Source: Gmat Hacks 1800


I am discussing direct and inverse variation on my blog nowadays.
http://www.veritasprep.com/blog/2013/01 ... -directly/
http://www.veritasprep.com/blog/2013/02 ... inversely/

Next post will discuss a similar question using both. I have tried to show every step here to avoid confusion but on the blog, I am going to be more direct.
By the way, the question is not very GMAT-like.

\(x = ky^2\) (x is directly proportional to y^2. k is any constant)
\(xz = k\) (I am assuming that indirectly is actually inversely proportional)

Both together, \(\frac{xz}{y^2} = k\) (Assume z to be constant, you get x is directly proportional to y^2. Assume y to be constant, you get x is inversely proportional to z)

\(\frac{x_1*z_1}{(y_1)^2} = \frac{x_2*z_2}{(y_2)^2}\)
Given that \(z_2 = (\frac{1}{2})z_1\) and that \(x_1\)should be equal to \(x_2\). What is the relation between \(y_1\) and \(y_2\)?

\(\frac{x_1*z_1}{(y_1)^2} = \frac{x_1*(1/2)z_1}{(y_2)^2}\)
\((y_2)^2 = \frac{(y_1)^2}{2}\)
\(y_2 = \frac{y_1}{\sqrt{2}}\)

\(y_2 = \frac{y_1*\sqrt{2}}{2}\)
\(y_2 = 0.7*y_1\)

(A decrease of 30%)

What to work on> In the variation post, what percentage decrease is given at the end, after \(y_2 = 0.7*y_1\)?

Data for review>
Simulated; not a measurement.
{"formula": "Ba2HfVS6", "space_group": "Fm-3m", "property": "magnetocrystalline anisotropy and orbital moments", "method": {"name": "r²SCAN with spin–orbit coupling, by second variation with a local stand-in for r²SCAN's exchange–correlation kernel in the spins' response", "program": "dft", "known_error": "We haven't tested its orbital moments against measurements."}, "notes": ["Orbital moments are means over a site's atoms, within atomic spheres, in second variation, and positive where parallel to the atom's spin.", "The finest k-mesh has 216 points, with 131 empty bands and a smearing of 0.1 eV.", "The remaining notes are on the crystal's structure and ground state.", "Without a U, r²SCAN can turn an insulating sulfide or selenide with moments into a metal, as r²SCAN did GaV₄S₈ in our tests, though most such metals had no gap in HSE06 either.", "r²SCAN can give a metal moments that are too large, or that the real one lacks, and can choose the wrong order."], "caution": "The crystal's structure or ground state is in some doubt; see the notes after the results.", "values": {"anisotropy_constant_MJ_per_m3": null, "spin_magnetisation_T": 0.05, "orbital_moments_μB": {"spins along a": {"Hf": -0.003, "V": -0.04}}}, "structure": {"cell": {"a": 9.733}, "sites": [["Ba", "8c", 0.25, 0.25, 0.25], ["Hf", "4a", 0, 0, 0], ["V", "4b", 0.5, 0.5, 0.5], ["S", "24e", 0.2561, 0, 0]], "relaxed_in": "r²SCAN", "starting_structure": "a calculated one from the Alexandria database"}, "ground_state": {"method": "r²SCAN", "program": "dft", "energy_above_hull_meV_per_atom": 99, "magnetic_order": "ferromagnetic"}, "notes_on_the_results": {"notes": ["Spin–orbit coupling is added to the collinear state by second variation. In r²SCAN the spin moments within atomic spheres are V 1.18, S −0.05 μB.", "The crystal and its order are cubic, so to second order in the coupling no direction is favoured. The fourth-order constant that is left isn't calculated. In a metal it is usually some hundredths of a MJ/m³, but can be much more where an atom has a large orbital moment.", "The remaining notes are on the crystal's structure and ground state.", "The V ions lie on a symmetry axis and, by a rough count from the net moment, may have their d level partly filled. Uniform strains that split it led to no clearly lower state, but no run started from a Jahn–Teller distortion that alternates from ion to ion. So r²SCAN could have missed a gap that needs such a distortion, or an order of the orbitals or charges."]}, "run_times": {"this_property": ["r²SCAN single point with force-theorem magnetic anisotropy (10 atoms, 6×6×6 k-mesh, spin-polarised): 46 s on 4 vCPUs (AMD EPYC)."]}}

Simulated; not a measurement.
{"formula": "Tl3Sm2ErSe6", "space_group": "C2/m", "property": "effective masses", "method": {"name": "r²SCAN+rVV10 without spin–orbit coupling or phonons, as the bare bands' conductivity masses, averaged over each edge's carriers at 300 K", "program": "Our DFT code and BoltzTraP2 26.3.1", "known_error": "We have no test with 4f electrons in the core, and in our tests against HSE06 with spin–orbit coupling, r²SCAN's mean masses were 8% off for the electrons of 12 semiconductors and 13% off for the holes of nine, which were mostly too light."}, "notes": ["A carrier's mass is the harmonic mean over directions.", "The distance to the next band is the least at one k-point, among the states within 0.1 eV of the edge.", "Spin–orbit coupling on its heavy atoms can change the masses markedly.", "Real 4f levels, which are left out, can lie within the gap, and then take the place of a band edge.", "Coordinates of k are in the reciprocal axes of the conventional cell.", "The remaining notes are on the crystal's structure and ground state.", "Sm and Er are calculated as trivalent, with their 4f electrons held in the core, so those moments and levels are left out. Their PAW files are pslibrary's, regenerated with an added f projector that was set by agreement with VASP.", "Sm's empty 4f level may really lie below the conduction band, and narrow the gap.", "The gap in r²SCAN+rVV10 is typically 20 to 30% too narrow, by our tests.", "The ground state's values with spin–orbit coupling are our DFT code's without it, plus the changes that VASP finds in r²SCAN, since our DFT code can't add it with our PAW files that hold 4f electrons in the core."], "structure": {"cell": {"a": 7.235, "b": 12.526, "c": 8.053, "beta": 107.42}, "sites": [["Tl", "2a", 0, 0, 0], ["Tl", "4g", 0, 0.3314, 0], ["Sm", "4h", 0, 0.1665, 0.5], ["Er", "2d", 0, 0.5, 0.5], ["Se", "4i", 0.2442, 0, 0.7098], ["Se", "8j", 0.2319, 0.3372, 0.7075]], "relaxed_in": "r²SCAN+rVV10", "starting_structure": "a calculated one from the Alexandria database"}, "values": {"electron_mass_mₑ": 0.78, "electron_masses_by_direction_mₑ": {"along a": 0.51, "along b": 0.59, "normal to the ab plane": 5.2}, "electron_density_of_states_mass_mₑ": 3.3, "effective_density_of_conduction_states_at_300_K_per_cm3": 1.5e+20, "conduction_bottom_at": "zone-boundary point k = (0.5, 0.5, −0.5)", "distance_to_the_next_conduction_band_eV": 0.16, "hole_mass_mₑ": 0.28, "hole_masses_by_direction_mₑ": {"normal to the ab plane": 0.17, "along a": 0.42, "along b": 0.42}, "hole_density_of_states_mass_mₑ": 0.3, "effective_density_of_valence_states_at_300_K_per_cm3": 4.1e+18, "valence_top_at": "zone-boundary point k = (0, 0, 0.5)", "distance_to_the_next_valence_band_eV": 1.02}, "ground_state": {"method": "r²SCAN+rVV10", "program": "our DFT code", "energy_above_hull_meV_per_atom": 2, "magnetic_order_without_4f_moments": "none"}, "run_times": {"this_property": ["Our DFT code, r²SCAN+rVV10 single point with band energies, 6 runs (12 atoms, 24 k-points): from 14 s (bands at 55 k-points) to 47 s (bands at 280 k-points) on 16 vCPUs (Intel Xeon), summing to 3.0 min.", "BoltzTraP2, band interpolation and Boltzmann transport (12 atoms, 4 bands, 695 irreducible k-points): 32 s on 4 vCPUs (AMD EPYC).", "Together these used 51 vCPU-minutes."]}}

==

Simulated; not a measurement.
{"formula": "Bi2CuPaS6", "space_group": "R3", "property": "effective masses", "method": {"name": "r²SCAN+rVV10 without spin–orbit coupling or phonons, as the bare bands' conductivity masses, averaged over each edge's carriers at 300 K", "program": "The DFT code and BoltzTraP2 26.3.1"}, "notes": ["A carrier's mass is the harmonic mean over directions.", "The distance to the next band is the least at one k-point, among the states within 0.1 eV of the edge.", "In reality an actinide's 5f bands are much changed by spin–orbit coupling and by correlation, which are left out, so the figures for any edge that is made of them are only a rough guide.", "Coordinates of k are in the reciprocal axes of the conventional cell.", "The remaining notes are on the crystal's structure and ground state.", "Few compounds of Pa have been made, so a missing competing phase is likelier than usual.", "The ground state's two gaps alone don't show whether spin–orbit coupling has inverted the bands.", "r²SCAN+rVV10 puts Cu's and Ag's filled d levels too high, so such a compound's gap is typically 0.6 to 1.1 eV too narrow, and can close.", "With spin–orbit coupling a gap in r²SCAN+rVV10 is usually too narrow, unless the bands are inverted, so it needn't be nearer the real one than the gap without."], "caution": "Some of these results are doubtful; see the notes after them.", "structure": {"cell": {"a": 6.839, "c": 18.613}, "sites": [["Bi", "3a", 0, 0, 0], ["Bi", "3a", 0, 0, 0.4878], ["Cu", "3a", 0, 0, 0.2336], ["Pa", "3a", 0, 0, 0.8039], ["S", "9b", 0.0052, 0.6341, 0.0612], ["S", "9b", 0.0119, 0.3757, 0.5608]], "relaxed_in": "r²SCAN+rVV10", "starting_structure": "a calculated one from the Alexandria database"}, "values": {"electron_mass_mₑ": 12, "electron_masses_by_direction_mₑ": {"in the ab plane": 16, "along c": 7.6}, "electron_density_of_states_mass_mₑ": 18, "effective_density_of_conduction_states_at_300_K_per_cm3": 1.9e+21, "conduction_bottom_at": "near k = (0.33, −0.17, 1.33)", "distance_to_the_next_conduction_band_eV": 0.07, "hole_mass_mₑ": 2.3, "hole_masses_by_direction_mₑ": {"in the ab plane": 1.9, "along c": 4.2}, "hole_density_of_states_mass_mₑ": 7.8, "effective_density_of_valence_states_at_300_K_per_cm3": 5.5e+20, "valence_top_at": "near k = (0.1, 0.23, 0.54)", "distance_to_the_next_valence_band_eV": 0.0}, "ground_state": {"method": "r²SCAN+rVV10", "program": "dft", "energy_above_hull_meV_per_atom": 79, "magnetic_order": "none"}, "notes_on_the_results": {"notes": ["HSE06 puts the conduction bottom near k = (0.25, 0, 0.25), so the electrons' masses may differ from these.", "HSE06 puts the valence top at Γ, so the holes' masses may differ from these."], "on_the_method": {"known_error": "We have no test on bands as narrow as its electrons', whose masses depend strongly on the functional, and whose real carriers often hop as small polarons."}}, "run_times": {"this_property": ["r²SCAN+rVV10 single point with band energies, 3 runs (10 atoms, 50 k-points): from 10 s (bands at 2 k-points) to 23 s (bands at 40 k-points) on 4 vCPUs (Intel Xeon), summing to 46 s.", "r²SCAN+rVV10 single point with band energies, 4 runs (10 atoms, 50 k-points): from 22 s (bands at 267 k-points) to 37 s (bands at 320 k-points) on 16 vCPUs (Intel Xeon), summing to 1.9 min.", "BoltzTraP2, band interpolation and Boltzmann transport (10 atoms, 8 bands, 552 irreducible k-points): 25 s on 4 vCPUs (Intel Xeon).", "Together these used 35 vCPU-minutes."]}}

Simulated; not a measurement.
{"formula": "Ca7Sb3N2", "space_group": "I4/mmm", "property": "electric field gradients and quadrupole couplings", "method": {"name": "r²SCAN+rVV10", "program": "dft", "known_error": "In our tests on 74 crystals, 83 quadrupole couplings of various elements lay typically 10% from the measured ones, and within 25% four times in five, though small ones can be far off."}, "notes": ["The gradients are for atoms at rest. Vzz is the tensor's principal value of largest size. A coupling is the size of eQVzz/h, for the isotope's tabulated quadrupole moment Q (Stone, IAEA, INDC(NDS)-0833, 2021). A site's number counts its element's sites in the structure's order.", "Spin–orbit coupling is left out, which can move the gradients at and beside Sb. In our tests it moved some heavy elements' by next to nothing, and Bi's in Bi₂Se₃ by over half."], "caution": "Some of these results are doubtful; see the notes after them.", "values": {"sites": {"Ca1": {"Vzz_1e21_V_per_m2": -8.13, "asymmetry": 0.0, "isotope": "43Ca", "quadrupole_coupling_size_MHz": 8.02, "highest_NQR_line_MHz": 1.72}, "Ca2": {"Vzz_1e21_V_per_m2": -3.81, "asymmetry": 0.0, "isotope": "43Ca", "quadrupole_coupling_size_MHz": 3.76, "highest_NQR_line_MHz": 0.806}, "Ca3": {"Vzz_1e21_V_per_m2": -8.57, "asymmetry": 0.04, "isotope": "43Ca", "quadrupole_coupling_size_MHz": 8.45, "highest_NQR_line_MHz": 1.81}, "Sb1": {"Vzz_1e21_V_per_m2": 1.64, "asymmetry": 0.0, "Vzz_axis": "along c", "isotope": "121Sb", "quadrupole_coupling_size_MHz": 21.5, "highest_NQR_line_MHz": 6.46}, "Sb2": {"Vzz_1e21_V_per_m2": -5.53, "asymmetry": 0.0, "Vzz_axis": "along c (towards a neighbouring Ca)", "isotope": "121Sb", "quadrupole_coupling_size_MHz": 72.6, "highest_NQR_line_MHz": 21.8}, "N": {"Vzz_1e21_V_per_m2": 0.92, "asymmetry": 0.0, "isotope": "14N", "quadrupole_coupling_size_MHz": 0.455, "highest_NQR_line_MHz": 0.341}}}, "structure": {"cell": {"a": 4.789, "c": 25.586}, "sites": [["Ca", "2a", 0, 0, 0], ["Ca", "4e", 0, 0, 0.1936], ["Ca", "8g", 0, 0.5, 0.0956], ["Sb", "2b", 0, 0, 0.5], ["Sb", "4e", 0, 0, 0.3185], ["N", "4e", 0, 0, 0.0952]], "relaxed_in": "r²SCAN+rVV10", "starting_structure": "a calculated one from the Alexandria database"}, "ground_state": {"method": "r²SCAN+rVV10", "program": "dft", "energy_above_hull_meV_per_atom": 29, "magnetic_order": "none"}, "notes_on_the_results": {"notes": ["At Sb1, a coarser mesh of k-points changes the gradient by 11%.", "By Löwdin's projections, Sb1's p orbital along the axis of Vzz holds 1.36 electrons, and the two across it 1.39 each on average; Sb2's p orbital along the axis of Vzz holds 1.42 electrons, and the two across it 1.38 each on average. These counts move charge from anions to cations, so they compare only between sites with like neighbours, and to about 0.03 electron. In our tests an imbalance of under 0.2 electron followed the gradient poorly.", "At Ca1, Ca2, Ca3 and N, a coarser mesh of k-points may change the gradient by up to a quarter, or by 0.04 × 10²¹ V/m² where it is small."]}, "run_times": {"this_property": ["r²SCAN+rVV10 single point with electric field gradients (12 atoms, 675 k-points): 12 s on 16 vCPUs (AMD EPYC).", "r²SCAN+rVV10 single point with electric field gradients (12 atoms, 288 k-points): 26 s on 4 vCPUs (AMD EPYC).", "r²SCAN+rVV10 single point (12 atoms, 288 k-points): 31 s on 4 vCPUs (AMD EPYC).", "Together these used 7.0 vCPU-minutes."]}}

Task response> A decrease of 30%